Department of the Legislative Assembly, Northern Territory Government

Mr BAILEY - 1999-04-27

Last week, the Chief Minister told this Assembly that mandatory sentencing was not put in place to reduce crime. Could you please expand on your observation?

ANSWER

Mr Speaker, I wouldn’t have thought there was anything to expand on. If you refer to the second reading speech that I gave in this House as the Attorney-General at the time, from my recollection, it referred particularly to that situation. That is that mandatory sentencing was designed to fix the pendulum. It was designed to punish offenders.

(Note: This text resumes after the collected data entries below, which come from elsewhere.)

P3 0.00238 -0.00268 0.01150
P4 -0.00010 -0.00138 0.00973
P5 -0.01701 -0.00518 -0.05901
P6 0.00692 -0.03134 0.02226
P7 -0.01760 0.00116 0.04068
P8 0.00194 -0.00098 0.01282
Ca1 0.00074 -0.00034 0.00948
Ca2 0.00029 -0.00071 0.01040
Cu1 0.00083 -0.00005 0.00764
Cu2 -0.00068 0.00013 0.00311
Cu3 0.00224 0.00021 0.00925
Cu4 0.00173 0.00133 0.00425
Cu5 0.00168 -0.00033 0.00861
Cu6 0.00113 0.00232 -0.00116
Cu7 0.01109 -0.01255 -0.00868
Cu8 0.00688 0.01952 -0.00449
Cu9 -0.05323 0.04676 -0.28718
Cu10 -0.00226 0.00427 0.00737

Cu9 moved by 0.00023 0.00091 -0.01497; energy -94211.178433
O1 0.00127 0.00140 0.00565
O2 -0.00139 0.00072 0.00699
O3 0.00026 0.00159 0.00451
O4 -0.00174 -0.00014 0.00586
O5 0.00117 0.00220 0.00388
O6 -0.00144 0.00023 0.00835
O7 0.00027 0.00010 0.00374
O8 0.00094 0.00029 0.00521
O9 -0.00142 -0.00022 0.00739
O10 0.00035 0.00091 0.00501
O11 0.00113 -0.00020 0.00376
O12 0.00153 -0.00314 0.00741
O13 0.00095 -0.00205 0.00749
O14 0.00058 0.00195 0.00404
O15 -0.00180 -0.00003 0.00576
O16 -0.00221 0.00105 0.00577
O17 0.00158 0.00126 0.00409
O18 -0.00082 0.00161 0.00698
O19 0.00027 0.00014 0.00463
O20 -0.01259 0.00989 -0.04074
O21 -0.00429 0.00034 0.00342
O22 0.00497 -0.00254 -0.01944
O23 -0.00197 -0.00729 -0.00369
O24 -0.00023 0.00489 0.00766
O25 -0.00077 -0.00503 0.00951
O26 0.00401 0.00093 -0.02841
O27 0.00636 -0.00727 0.00045
O28 -0.01901 0.00823 -0.11066
O29 0.00163 -0.00240 0.00748
O30 -0.01686 -0.00502 -0.02006
O31 -0.00106 -0.00839 0.01312
O32 -0.01992 0.02958 -0.10398
P1 0.00263 -0.00352 -0.01180
P2 -0.00103 0.00196 -0.01271
P3 0.00221 -0.00254 -0.01096

# Simulated properties of In2Ni3Si3, polymorph S3 (part 2 of 3)

The nominal charges in In2Ni3Si3 are In +3, Ni +2 and Si -4. A structure search gave the polymorphs and their orderings their names. Our DFT code, like VASP, is a plane-wave DFT code. These logs supplement a report on the compound, whose other calculations supply the inputs that aren't derived here.

S3, an ordered state, as partly relaxed in r²SCAN+rVV10 with no U, in fractional coordinates:
P1; a 3.753, b 4.750, c 54.648, α 88.1, β 88.1, γ 90.0
In 0.614 0.955 0.232
In 0.107 0.495 0.246
In 0.943 0.294 0.579
In 0.995 0.946 0.475
In 0.020 0.765 0.423
In 0.209 0.163 0.035
In 0.702 0.681 0.053
In 0.510 0.317 0.443
In 0.855 0.569 0.756
In 0.348 0.110 0.771
In 0.482 0.529 0.501
In 0.236 0.659 0.001
In 0.259 0.408 0.949
In 0.968 0.112 0.527
In 0.453 0.742 0.559
In 0.752 0.949 0.965
Si 0.570 0.417 0.321
Si 0.152 0.034 0.157
Si 0.640 0.565 0.180
Si 0.082 0.885 0.298
Si 0.592 0.175 0.277
Si 0.129 0.275 0.201
Si 0.165 0.575 0.129
Si 0.556 0.874 0.349
Si 0.045 0.399 0.373
Si 0.677 0.053 0.105
Si 0.188 0.337 0.083
Si 0.534 0.114 0.395
Si 0.810 0.034 0.846
Si 0.392 0.645 0.681
Si 0.881 0.178 0.705
Si 0.322 0.503 0.822
Si 0.833 0.793 0.801
Si 0.370 0.888 0.725
Si 0.406 0.187 0.653
Si 0.796 0.492 0.874
Si 0.285 0.018 0.897
Si 0.918 0.661 0.629
Si 0.429 0.945 0.608
Si 0.774 0.734 0.919
Ni 0.084 0.377 0.293
Ni 0.637 0.073 0.184
Ni 0.063 0.644 0.335
Ni 0.063 0.144 0.335
Ni 0.130 0.756 0.199
Ni 0.591 0.694 0.278
Ni 0.678 0.540 0.102
Ni 0.043 0.913 0.376
Ni 0.659 0.806 0.143
Ni 0.659 0.306 0.143
Ni 0.537 0.596 0.390
Ni 0.186 0.854 0.087
Ni 0.324 0.995 0.818
Ni 0.878 0.686 0.709
Ni 0.303 0.262 0.859
Ni 0.303 0.762 0.859
Ni 0.371 0.369 0.724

It was designed to punish offenders so that the victims, who are not getting adequate compensation and plain justice in this government’s opinion through the court, would have that delivered through legislation which imposed that mandatory sentencing on those people who broke into people’s homes, abused their property and all those sorts of things which are an abuse of people’s personal treasures. That was the reason mandatory sentencing was brought in - to punish offenders.

Now, if it has a peripheral effect of reducing crime, well and good. But don’t ever be mistaken that this government set out to reduce crime...

Members interjecting.

Mr SPEAKER: Order!

Mr BURKE: … by introducing mandatory sentencing. We introduced mandatory sentencing to punish offenders, and in due course, if the level of crime is reduced, that will be a secondary benefit.